Testing Reliability Validity

A student sits down for his college entrance exam.  His hands are clammy; his throat is dry. He hasn’t been able to eat a thing because his stomach has been tied in knots since he woke up.  The proctor announces that the test has begun.  The student stares at the first question.  Ten minutes later, the student is still on question one and is frozen from performance anxiety.  Unfortunately, the test results for this student will not accurately reflect his abilities. 

Much controversy surrounds the use of high-stakes tests.  Many critics argue that test scores do not reflect true ability because results are based on a single performance.  That said, tests are here to stay.  With so many candidates seeking college admissions and professional licenses, institutions have found that test scores have considerable value in determining who has acquired essential knowledge in a field and who has not.

Two criteria for determining the quality of a high-stakes test are reliability and validity.  Reliability is the precision of the test.  It determines how well the test provides consistent information.  For example, Maria takes a test Monday and then is administered the same test the following day.  Reliability describes how similar the scores are between the two tests sessions.  Reliable test scores will correlate very highly.  A test that produces unreliable scores is not a solid measurement instrument because it does not provide consistent information across test sessions.    Taking a test on two consecutive days is a test-retest method for measuring reliability.  The amount of time between the two test sessions should be short (usually a day) so that the test taker’s ability remains constant.  Otherwise, it will not be clear whether a difference in test scores is the result of an unreliable test or a change in the person’s ability to answer the test questions.  Another way to measure reliability of a test is to determine how closely scores correlate when the results of half the test questions are correlated with the results from the other half.  This is called split-half reliability. Typically, researchers report Pearson’s product-moment correlation coefficient as a measure of reliability.
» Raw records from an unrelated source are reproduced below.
Calculated properties

Ga₃AuCa₂ (Cm, no. 8), -2.4% [001] uniaxial strain, lateral dimensions fixed by r²SCAN -> lowest optical phonon at the zone centre (negative if imaginary) 72.26 cm⁻¹
Al₂ZnCuBa₂ (P-6m2, no. 187) by r²SCAN (remark: doubtful) -> Drude plasma energy (along c) 1.527 eV, resistivity times mean free path, ρλ (along c) 64.77 10⁻¹⁶ Ω m²
W3Se4Te2 (P-3m1) by rVV10 -> volume 23.1 Å³/atom
PbCaBa₂Te₄ (P2/m, no. 10) by GGA-PBEsol -> hole mass (harmonic mean over directions) 0.536 m_e, shear modulus (Hill average) 19.87 GPa, Young's modulus (Hill average) 50.53 GPa, Poisson's ratio (Hill average) 0.271, longitudinal speed of sound in a polycrystal 3.304 km/s
Mg₄N₂Se (Cmcm, no. 63) by GGA-PBEsol (remark: without LO-TO splitting) -> highest zone-center phonon 609 cm-1
PtCs₂F₂Br₂ (Pmm2, no. 25) by HSE -> formation energy -1.80 eV/atom
ordered Cd₀.₄Hg₀.₂Zn₀.₄S (R3m, no. 160) by Stillinger-Weber (force field) -> volume 22.7 Å³/atom
TiPd2 (I4/mmm), -1% uniaxial strain along [001] by MEAM (force field) -> lowest optical phonon at the zone centre (negative if imaginary) 163.8 cm⁻¹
Computed values

Task: estimate the HSE06 on r2SCAN geometries result for an In atom (bonded to 5 O; 2.75 Å from the defect) at an O vacancy (charge +2; the missing O was bonded to 3 In; nearest metals In at 2.3 Å, In at 2.5 Å, In at 2.7 Å, Ga at 3.2 Å and Ga at 3.6 Å) in low-density amorphous InGaZnO<sub>4</sub> (4.75 g/cm³) (remark: such values missed their lab check, which had only other elements; a learned potential made the glass).
Answer: ¹¹⁵In quadrupolar coupling constant C_Q 313 MHz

Another criterion for evaluating high-stakes tests is validity.  Validity is the degree to which the test measures what it was designed to measure.  A valid test for obtaining a driver’s license, for example, should assess the candidate’s knowledge of traffic rules as well as the person’s ability to maintain control of a vehicle in different driving situations.  A written exam is not able to assess the candidate’s ability to handle a vehicle when parallel parking, for example, and therefore, a written test by itself would not be a valid test of overall driving ability.  Test developers often redesign tests so that they more closely match the skills they are trying to assess.  For example, the Scholastic Achievement Test (SAT) involves more writing than it did in the past since writing is an essential skill for success in college; and the Test of English as a Foreign Language (TOEFL) now includes a speaking component.  Quantitative evaluations of test validity involve correlating test results with results from another established assessment that measures the desired ability.  A high correlation suggests that the test is measuring the same underlying trait. 
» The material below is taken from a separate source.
First-principles data

crystal	space group	case	functional	remark	result	experiment
tetragonal TlGaTe2	I4/mcm, No. 140	-	LDA	doubtful: it includes the strain energy of another functional's geometry	heat of formation -0.02 eV atom⁻¹	-
rhombohedral Ba2BiTaO6	R-3, No. 148	+1% (0001) biaxial strain	HSE06@PBE	-	calculated minimum direct energy gap 3.659 eV	Ba2BiTaO6 (R-3): band gap 3.2 eV (film, 40 nm, optical absorption)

Finally, the methods used for developing the test will reflect the test’s quality.  No items should introduce bias for or against a given subgroup of test takers. Test developers should document their methods and ensure that items are vetted and reviewed by experts. 

Even though, high-stakes tests present a hurdle for many candidates, there are established standards for ensuring assessments are of the highest quality.  These standards are documented in a book entitled Standards for Educational and Psychological Testing  by the American Psychological Association.